Various types of high-energy laser and directed energy technologies have been earmarked for increased funding in the fiscal year 2012 budget requests presented by the US Navy, US Air Force and the Defense Advanced Research Projects Agency (DARPA).
Although the budget requests will be subject to intense debate within the US political system over the coming months, it is clear that these technologies are seen as a key part of future US defense operations.
The project that is attracting the largest funding in this area appears to be the Navy’s directed energy program, which largely relates to the development of a free electron laser (FEL) prototype. The FEL is still in the early stages of development, and is not expected to be used on a ship for at least a decade, but the Navy is budgeting for a sharp increase in spending under its directed energy program – more than doubling from $28.9 million in FY 2010 to $60.4 million in FY 2012.
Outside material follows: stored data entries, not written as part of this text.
| formula | symmetry | case | theory | remark | result |
|---|---|---|---|---|---|
| amorphous Ge9Sb14Se60S17 (at.%) | - | - | ML-hybrid DFT (HSE06) | a learned potential made the glass | estimated gap without tail states 1.99 eV |
| CoGaO3 | Pnma | - | ML-r2SCAN, quasi-harmonic to first order | - | r²SCAN orientation-averaged coefficient of linear thermal expansion at 300 K 6.3 ×10⁻⁶ K⁻¹ |
| Mn3As | Pm-3n | (111) slab | ML-DFT (r2SCAN) | - | work function φ 3.92 eV |
| a-Al2O3 with a largely disordered Al3W overlayer | - | - | ML-DFT (r2SCAN) | a learned potential made the glass | rigid work of separation 1.92 J/m^2 |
According to ML-HSE06+SOC, Zn0.0625Mg0.9375S0.0625Se0.9375/Ge on GaAs(110) (remark: this method failed a lab check) has an electron barrier from the first layer into the second of -0.34 eV.
At the ML-r2SCAN+rVV10 level, Ti4Te3SeSO3 (space group Amm2) shows a predicted band gap of 0.00 eV.
According to ML-HSE06, Ag₃CsTe₅Y₂ (100) (space group No. 63) (from the bulk band edges) has an ionization energy of 4.75 eV.
According to ML-r2SCAN+rVV10, Ca₂Se₄Ti (space group No. 61) has a bulk modulus of 52 GPa.
At the ML-r2SCAN with hybrid band edges level, the Si₃Ge/amorphous Hf₀.₇Si₀.₃O₂ interface (remark: a learned potential made the glass; this method failed a lab check) shows an electron barrier of 2.11 eV.
According to ML-r2SCAN+rVV10 with HSE06 band edges, the monoclinic As₂S₃(010)/hexagonal SrAgP(10-12) interface has a valence offset (film less substrate) of -1.88 eV.
According to ML-r2SCAN+rVV10 with HSE06 band edges, monolayer WSi2N4 on Ti3C2Cl2 (remark: this method failed a lab check) has an electron barrier of 1.90 eV.
According to ML-r2SCAN+rVV10, N-terminated δ-MoN-type MoN(11−20) covered by Nb(110) (remark: this method failed a lab check) has a work of separation of 4.17 J/m².
At the ML-HSE06 level, Cu₃LiSe₂Si₂Te₄ (space group No. 36) shows a predicted band gap of 1.44 eV.
According to ML-r2SCAN, N₂Se₃Tb₄ (space group No. 12) has a static dielectric constant of 15.4.
According to ML-r2SCAN, a stack with a mixed oxide of titanium (75%) and rubidium (25%) between amorphous SiO₂ and amorphous HfO₂ (remark: a learned potential made the glass; this method failed a lab check; the HfO2 is largely crystalline) has a threshold shift of -0.692 V.
At the ML-r2SCAN+rVV10 level, C₅H₇Cl₃N₂O (space group No. 14) shows a hole mass of 5.7 m_e.
According to ML-r2SCAN+rVV10, Ba₂HfSe₂Te₂ (space group No. 14) has a shear modulus of 17.9 GPa.
At the ML model of a dielectric-dependent hybrid+SOC level, the β-(Al₀.₆₂₅Ga₀.₃₇₅)₂O₃/β-Al₀.₇₅In₀.₂₅GaO₃ heterojunction, pseudomorphic on β-Al₀.₂₅Ga₁.₇₅O₃(001) (remark: this method failed a lab check) shows a hole barrier from the first layer into the second of -0.17 eV.
According to ML-r2SCAN, the (10-12) surface of Zn3ScN3 (space group P-3m1) has a surface energy of 1.12 J/m².
According to ML-HSE06, Ca₁₄Co₂Li₇N₁₅Rh₇ (space group No. 35) has a predicted band gap of 0.03 eV.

“[The] increase in funding is primarily due to the start of the second contractual phase of the FEL innovative naval prototype (INP) program,” wrote the Navy in its request document. “A single contractor was awarded the contract in late FY 2010, and in FY 2011 the selected contractor will begin the critical design, development and installation portion of the FEL INP 100 kW test and demonstration program.”
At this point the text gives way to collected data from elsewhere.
Estimates, from a fitted model

Columns: ML-estimated atomic volume Ω [Å^3]; ML-estimated formation enthalpy [eV per atom]; ML-estimated thermal conductivity [W/(m K)]; ML-estimated highest optical mode frequency [THz]
Y₃Ga₄Te₂ (C2/m, #12) | 24, -0.98, 12.5, 7.23
ErCuO4 | 11.7, -1.86, 4.90, 23.5
Ba2Co2BrF7 | 16.4, -3.07, 1.35, 14.9
LiNi₂IO₂ | 15.7, -1.24, 4.13, 20.6
KLuMo₁.₉O₈Ti₀.₁ | 15.2, -2.52, 2.43, 28.7
Ba₃Se₉W₂ | 29, -1.17, 0.71, 9.09
CeAl₅Fe₂ | 16.1, -0.41, 4.77, 11.8
KMnV₃In₂O₁₂ | 14.4, -2.27, 2.66, 27.7
K₄LiClO₆ (Pbca, #61) | 16.1, -1.49, 0.99, 28.8
Cs₂La₂Co₂Se₅ | 30, -1.46, 0.64, 7.63
Mn₆SiO₈ | 11.6, -2.27, 2.96, 23.2
H₃Ge₃BrO₂ | 16.7, -0.73, 2.51, 66.0
Er2SnO5 | 13.7, -3.23, 3.79, 22.0
Rb₂CdPtBr₆ (I4/mmm, #139) | 32, -1.23, 0.51, 6.94
CaCl₂O₆ | 14.9, -0.84, 2.21, 31.8
RbAlGeSr4 | 41, -0.34, 0.500, 6.76
Co3Au | 12.7, 0.07, 56, 7.33
As3F22W3 | 15.6, -2.31, 1.20, 24.6
Ce₁₀Si₈Se₃ (P6/mmm, #191) | 25, -1.17, 2.07, 9.57
KHfF₅ | 14.5, -3.83, 1.90, 18.2
V₂CdClF₁₃ | 15.0, -2.38, 1.04, 25.9
AsSCl₂F₆ (C2/c, #15) | 18.5, -1.55, 0.92, 25.6
CsPO₃ | 18.8, -2.58, 1.53, 34.6
Co₃Ni₁₂Ge | 11.0, -0.11, 63, 8.58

That contractor is Boeing, which was awarded $23.7 million by the Office of Naval Research in September 2010 to demonstrate the FEL’s scalability by the end of calendar 2011. The funding increase will also support the development of compact, high-performance optics for the FEL prototype, including mirrors and an oscillator system.
Ultimately, the goal is to create a compact, megawatt-class FEL that could be used on board vessels to defend attacks from what the Navy describes as “high-maneuvarability cruise missiles and asymmetric threats”.
Megawatt goal
The technical challenges of achieving that in a military environment are huge – free-electron lasers rely on a beam of electrons, accelerated near to light speed, acting as the lasing medium. The beam travels through a magnetic field, producing a very widely tunable laser. And although recent reports suggest that achieving the 100 kW interim goal and scaling to megawatts is feasible in a laboratory environment, the energy demands of such a laser and the practical realities of operating an electron accelerator on board a ship will present many difficulties.
It isn’t just the Navy that is funding FEL development for defense. Under the Air Force’s high-energy laser (HEL) research activity, which funds early-stage work on many types of laser, the FY 2012 budget request calls for $4.3 million to scale FELs to 100 kW.
Overall, the Air Force HEL research program is aiming for a small increase in total funding to $54.1 million in FY 2012. It includes seven “major thrusts”, of which the FEL is one. Other thrusts within HEL include solid-state laser development, which includes the robust electric laser initiative (RELI) and calls for $12.8 million funding in 2012. The Air Force HEL program is also looking at scaling electrically pumped alkali lasers ($9.7 million in FY 2012, up from $6.9 million in FY 2010).
Meanwhile DARPA is aiming for a major increase in support for its high-energy liquid laser area defense system (HELLADS) program to develop a 150 kW weapon that is much lighter than current lasers that are able to produce such power. The HELLADS program received $19 million in FY 2010, which DARPA is planning to increase to $29.5 million for FY 2012.
According to the Pentagon agency’s FY 2012 budget request, a prototype unit cell laser module developed under HELLADS has shown an output exceeding 34 kW, and the next steps will include demonstrating a multi-module laboratory system delivering 150 kW. In 2012, the plan is to integrate the 150 kW laser with a ground-based demonstrator weapons system and to begin tests.
In addition to that, DARPA is grouping three projects relating to high-power lasers under a single program that it calls “Excalibur”. The individual projects include the high-power efficient and reliable laser bars (HiPER), revolution in fiber lasers (RIFL) and the coherently combined high-power single-mode emitters (COCHISE) activities. Combined funding for those projects will increase from $18.4 million in FY 2010 to $21.2 million in FY 2012 under DARPA’s proposals.
Near-term technical aims under Excalibur include a 3 kW fiber amplifier operating at more than 30% efficiency and with a near diffraction-limited beam, as well as a compact 500 W coherent array of single-mode laser diodes.